Wednesday, March 05, 2008

TRAX Closure...


TRAX train Salt Lake City, Utah
Originally uploaded by jmdspk
Just a reminder that TRAX service will once again be interrupted south of 7200 South on Sunday due to construction of the new State Street Bridge.

It looks a little funny on the UTA website because it says that TRAX service will be interrupted Weekends and Sundays. Only last weekend did they interrupt service on Saturday the rest of the interruptions will only be on Sundays.

However, when you first get on the website before moving on to the actual news release it looks as though they are saying TRAX will be closed weekends and Sundays as though Sundays are not part of the weekend.

About the picture:

A couple of weeks ago I had an appointment in downtown on a Friday morning so I took some pictures of TRAX construction on the Intermodal extension. After taking pictures of the construction I drove pass the Arena station and saw the decorated windows on one of the TRAX cars sitting there on a University train so I snapped the picture.
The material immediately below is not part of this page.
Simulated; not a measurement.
{"formula": "AsS2", "space_group": "P2_1", "property": "lattice thermal conductivity", "of": {"temperature_K": 600}, "method": {"name": "the phonons' Boltzmann equation with three-phonon, four-phonon and isotope scattering, and wave-like tunnelling between branches, on forces from r²SCAN+rVV10", "program": "Our DFT code, phono3py 4.13 and FourPhonon 1.3, with our own scripts for the force constants", "known_error": "In our test of r²SCAN+rVV10 near 300 K on 14 crystals of layers or chains, and none of molecules, it was typically a factor of 1.4 from the measured value, and mostly too high."}, "notes": ["The conductivity is a mean over directions, for the perfect lattice as it is at 0 K, whether or not that survives to this temperature.", "The force constants were fitted to the forces in 142 randomly displaced supercells, with Born charges found by perturbation theory in our DFT code with r²SCAN.", "The strongest bonds set the cubic forces' share, which says little of a loosely held atom.", "The carriers' medians are weighted by the heat that each mode carries, and that of the free path needn't be the product of the other two. These medians follow whichever modes still carry the heat, so more scattering can raise them.", "Branches are counted from the lowest at each wavevector.", "The phonons' mesh has 245 wavevectors, and a listed mode's share of the heat is that of all its equivalent wavevectors together. The modes nearest Γ also stand for the longer waves that the mesh misses, so their shares, and those of the lowest frequencies, depend on the mesh.", "Tunnelling between branches is in the conductivity, and is left out of the shares of the heat and of the medians.", "The grains' walls are taken to scatter every phonon.", "An element's sites are numbered in the order in which the structure lists them.", "Wavevectors q are in the reciprocal axes of the conventional cell.", "The remaining notes are on the crystal's structure and ground state.", "The gap in r²SCAN+rVV10 is typically 20 to 30% too narrow, by our tests."], "caution": "Some of these results are doubtful; see the notes after them.", "values": {"conductivity_W_per_m_K": 0.89, "conductivity_by_axis_W_per_m_K": {"a": null, "b": null, "c": null}, "principal_conductivities_W_per_m_K": [null, null, 1.2], "isotopically_pure_conductivity_W_per_m_K": 0.89, "conductivity_in_100_nm_grains_W_per_m_K": 0.77, "frequency_below_which_heat_is_carried_in_100_nm_grains_cm-1": {"50%": 36, "90%": 67}, "percent_of_heat_by_the_lowest_three_branches_in_100_nm_grains": 68, "lattice_thermal_diffusivity_mm2_per_s": 0.5, "isochoric_heat_capacity_MJ_per_m3_K": 1.77, "heat_carriers": {"median_free_path_nm": 12, "median_speed_km_per_s": 1.9, "median_lifetime_ps": 6.1, "percent_of_heat_capacity_that_carries_half_the_heat": 0.97}, "frequency_below_which_heat_is_carried_cm-1": {"50%": 32, "90%": 62}, "percent_of_heat_by_frequency_cm-1": {"0 to 20": 12, "20 to 40": 54, "40 to 60": 24, "60 to 80": 5, "80 to 100": 0, "100 to 120": 1, "over 120": 5}, "percent_of_heat_by_branch": {"1": 26, "2": 22, "3": 24, "4": 9, "5": 7, "6": 2, "7 to 72": 11}, "modes_that_carry_the_most_heat": [{"branch": 3, "at": "q = (0, 0, 1/7)", "equivalent_wavevectors": 2, "frequency_cm-1": 21, "speed_km_per_s": 3.5, "lifetime_ps": 20, "percent_of_heat": 3.5}, {"branch": 3, "at": "q = (0, 1/5, 0)", "equivalent_wavevectors": 2, "frequency_cm-1": 23, "speed_km_per_s": 3.3, "lifetime_ps": 15, "percent_of_heat": 2.7}, {"branch": 3, "at": "q = (1/7, 0, 0)", "equivalent_wavevectors": 2, "frequency_cm-1": 22, "speed_km_per_s": 3.1, "lifetime_ps": 18, "percent_of_heat": 2.6}, {"branch": 2, "at": "q = (0, 1/5, 1/7)", "equivalent_wavevectors": 4, "frequency_cm-1": 21, "speed_km_per_s": 2.4, "lifetime_ps": 17, "percent_of_heat": 2.4}, {"branch": 3, "at": "q = (1/7, 1/5, 0)", "equivalent_wavevectors": 4, "frequency_cm-1": 27, "speed_km_per_s": 2.7, "lifetime_ps": 10, "percent_of_heat": 2.0}, {"branch": 2, "at": "q = (1/7, 1/5, 0)", "equivalent_wavevectors": 4, "frequency_cm-1": 22, "speed_km_per_s": 2.2, "lifetime_ps": 13, "percent_of_heat": 1.6}, {"branch": 3, "at": "q = (0, 1/5, 1/7)", "equivalent_wavevectors": 4, "frequency_cm-1": 29, "speed_km_per_s": 2.8, "lifetime_ps": 7.4, "percent_of_heat": 1.6}, {"branch": 2, "at": "q = (0, 0, 1/7)", "equivalent_wavevectors": 2, "frequency_cm-1": 13, "speed_km_per_s": 2.5, "lifetime_ps": 16, "percent_of_heat": 1.4}], "heat_capacity_weighted_anharmonic_linewidth_percent_of_frequency": 4.4, "that_linewidth_without_four_phonon_scattering_percent": 2.1, "cubic_forces_at_classical_thermal_displacements_percent_of_harmonic": 23, "four_phonon_percent_of_heat_carrying_phonons_scattering": 12, "tunnelling_percent_of_conductivity": 17}, "structure": {"cell": {"a": 7.154, "b": 10.007, "c": 7.922, "beta": 106.16}, "sites": [["As", "2a", 0.0355, 0, 0.3759], ["As", "2a", 0.1107, 0.5092, 0.1562], ["As", "2a", 0.2676, 0.2839, 0.9375], ["As", "2a", 0.4055, 0.2906, 0.4684], ["S", "2a", 0.0509, 0.2848, 0.6594], ["S", "2a", 0.0532, 0.2877, 0.1117], ["S", "2a", 0.237, 0.9742, 0.6592], ["S", "2a", 0.2693, 0.0007, 0.2194], ["S", "2a", 0.3186, 0.5054, 0.9783], ["S", "2a", 0.3191, 0.5065, 0.4359], ["S", "2a", 0.3616, 0.7885, 0.6858], ["S", "2a", 0.3957, 0.8154, 0.2457]], "relaxed_in": "r²SCAN+rVV10", "starting_structure": "a calculated one from the Materials Project"}, "ground_state": {"method": "r²SCAN+rVV10", "program": "our DFT code", "energy_above_hull_meV_per_atom": 18, "magnetic_order": "none"}, "notes_on_the_results": {"notes": ["The direction of the lowest principal value lies along b.", "The lowest value by direction isn't settled, since much of it is tunnelling between modes, which this method overestimates across weakly bound layers or chains. So only the highest counts as a value.", "The conductivity would be 12% higher without four-phonon scattering, and 1% higher in the relaxation-time approximation.", "Our own correction for the longest sound waves, which phono3py's mesh samples poorly, gives 12% of the conductivity.", "Tunnelling isn't calculated again for the mean values without four-phonon scattering, with one isotope of each element and in grains, but is held at 0.16 W/(m K).", "By the fitted force constants, the lowest optical mode at Γ is 30 cm⁻¹, moving the atoms mostly along a, with 53% of its kinetic energy on As (14% on As2 and 13% on As1) and 47% on S; and the lowest mode of the waves that double the cell, at q = (0, 1/2, 0), is 20 cm⁻¹, moving the atoms mostly along a, with 54% of its kinetic energy on As (14% on As1 and 14% on As2) and 46% on S. Under 40 cm⁻¹ the fit can be off by tens of cm⁻¹, and can hide a weak instability.", "At 600 K its phonons are strongly damped. Heat then also shifts their frequencies, which is left out, and can change the value by a third or more.", "A separate calculation of its harmonic spectrum, by frozen waves, found no imaginary mode at its own wavevectors.", "The remaining notes are on the crystal's structure and ground state.", "Only estimates put some other structures of this formula higher, so one may still be lower. They rest partly on a stored DFT result in ABINIT's r²SCAN, shifted by a fit to the scale of our DFT code's r²SCAN+rVV10, and partly on a structure that a learned potential relaxed, and DFT didn't."]}, "run_times": {"this_property": ["Drawing of randomly displaced supercells: 3 s on 4 vCPUs (Intel Xeon).", "Our DFT code, r²SCAN+rVV10 single point, 73 runs: from 26 s (72 atoms, 4 k-points) to 5.7 min (120 atoms, 4 k-points) on 4 vCPUs, summing to 1.7 h.", "Our DFT code, r²SCAN+rVV10 single point, 19 runs: from 3 s (96 atoms, 4 k-points) to 4 s (72 atoms, 18 k-points) on one H100 GPU, summing to 59 s.", "Our DFT code, r²SCAN+rVV10 single point, 54 runs: from 12 s (96 atoms, 3 k-points) to 60 s (120 atoms, 2×2×2 k-mesh) on 16 vCPUs, summing to 25 min.", "Our DFT code, r²SCAN DFPT permittivity and Born charges with their ground state (24 atoms, 40 k-points, further k-points of its own for the field's response): 2.2 min on 16 vCPUs (AMD EPYC).", "phono3py and FourPhonon, phonon Boltzmann transport with three-phonon scattering and randomly sampled four-phonon processes, after a fit of force constants to given forces (24 atoms, 245 three-phonon q-points): 20 min on 16 vCPUs (Intel Xeon).", "Together these used 20 vCPU-hours and 59 s of an H100."]}}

Oh and before someone jumps down my throat for not riding the bus to downtown, I had another appointment in an area along Highland with no bus service (if the old 8 was still running that would have been a different story...).

1 comment:

Clint Gardner said...

I've got a great shot of this very decoration taken on the freak snowstorm day that delayed TRAX for hours because noone at UTA had the foresight that they would have to shovel the TRAX platforms since tracking snow onto the TRAX car blocked the electric eye that prevents the doors from closing on patrons. When I took the picture, it was of a rather sullen looking off-duty bus driver who had been dispatched to sweep the TRAX car stairs at each opening. The irony between the window decoration and reality was quite evident.

I must concede that UTA learned its lesson, however: now whenever it snows the platforms are the first thing to be cleared.

One can only hope theat they will learn from the last fiasco with the downed cables and come up with better contingency plans. I would hope, in fact, that they start thinking about problem situations and develop better ways of responding to them than just ignoring them.